I therefore think that she was alone to blame, and the appeal fails and should be dismissed with costs.

Lord Shaw—In my view the construction placed upon rule 19 by Lord Dunedin is sound, namely, that the rule truly and only forbids vessels—even if one assumes them to be engaged in the operation of crossing the river—from getting into the way of upgoing or downgoing craft. Such a construction appears to me, further, to be consistent with the other provisions of the local code and with the fair requirements and combination of dock and river traffic, and its application will depend upon a fair view of all the facts as these may apply to an emergent vessel.

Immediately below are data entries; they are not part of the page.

Calculated properties

Sc_Np in a sheet of NpSeO5 (1 out of 4) was studied in r2SCAN meta-GGA, where its net spin moment of the cell equals 0.000 μB and its largest spin moment on one atom equals 0.000 μB.

B_N (next to 3 Ta and 3 V) in Ta2NbVN4 (space group No. 187) (1 out of 16) was studied in r2SCAN meta-GGA (remark: doubtful: the moment doesn't fit the electron count, so bands are partly filled on this k-mesh), where its net spin moment of the cell equals 0.592 μB and its largest spin moment on one atom equals 0.107 μB.

Within mBEEF, Mn substituting for Cr in Ti2CrIr (space group P4/mmm) (25% Mn) (remark: doubtful) is found to have a net spin moment of the cell of 2.426 μB and a largest spin moment on one atom of 1.441 μB.

Pb_Al (site 2 of 3) in Ga5Al3As8 (space group No. 160) (1 out of 9) was studied in PBEsol+D3 (remark: doubtful), where its net spin moment of the cell equals 0.000 μB and its largest spin moment on one atom equals 0.000 μB.

Cr_Mo in WMoS2Te2 (space group No. 160) (1 out of 4) was studied in rVV10 (remark: doubtful), where its net spin moment of the cell equals 0.222 μB and its largest spin moment on one atom equals 0.800 μB.

Within r2SCAN+D3(BJ), O_F in scheelite-type LiScF4 (1 out of 16) is found to have a net spin moment of the cell of 1 μB and a largest spin moment on one atom of 0.823 μB.

Neutral V_S in Na6S2O9 (space group No. 139) (34-atom simulation cell) was studied in PBEsol+SOC, where its net spin moment of the cell equals 6 μB, its largest spin moment on one atom equals 1.216 μB and its largest orbital moment on one atom, in size equals 0.002 μB.

Within rVV10, Cu_Mo in α-MoTe2 (1 out of 8) (remark: doubtful) is found to have a net spin moment of the cell of 0.333 μB and a largest spin moment on one atom of 0.056 μB.

Ti_Ga in chalcopyrite AgGaSe2 (space group No. 122) (1 out of 8) was studied in r2SCAN+rVV10, where its net spin moment of the cell equals 1 μB and its largest spin moment on one atom equals 0.838 μB.

Fe substituting for Sn (site 3 of 4) in HfSn4S3Se7 (space group P3m1) (1 in 12) was studied in DFT (PBEsol), where its net spin moment of the cell equals 1.91 μB and its largest spin moment on one atom equals 1.994 μB.

Within DFT (PBEsol), Pt substituting for Ag (4-fold site) in Ag2SiS3 (space group P21/c) (1 in 8) (remark: doubtful) is found to have a net spin moment of the cell of 0.499 μB and a largest spin moment on one atom of 0.146 μB.

Within r2SCAN meta-GGA, neutral V_In (4-fold site) in MgCdIn4O8 (space group No. 12) (28-atom simulation cell) is found to have a net spin moment of the cell of 3 μB and a largest spin moment on one atom of 0.691 μB.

I cannot see my way to hold that the “Bogota,” which had 265 feet of her length emerging into the river and 150 feet of her length still within the dock gates, the river being both up and down clear up to that point, was contravening the rule. I must, however, add that I would not see my way to hold that she was engaged in crossing the river towards the other side. She was in point of fact being manœuvred in order to straighten up. Nor could I see my way to hold that such a vessel being towed out from her stern and not even free from the attaching ropes, handled from the dock side, and no proportion of her under steam being operated, can be reckoned to be a vessel crossing to the other side of the river under her own steam. So that upon both of these fundamental points I also hold that rule 19 would not apply to the situation under consideration. But in truth in the view which I take of this case it is really unnecessary to pronounce upon that rule.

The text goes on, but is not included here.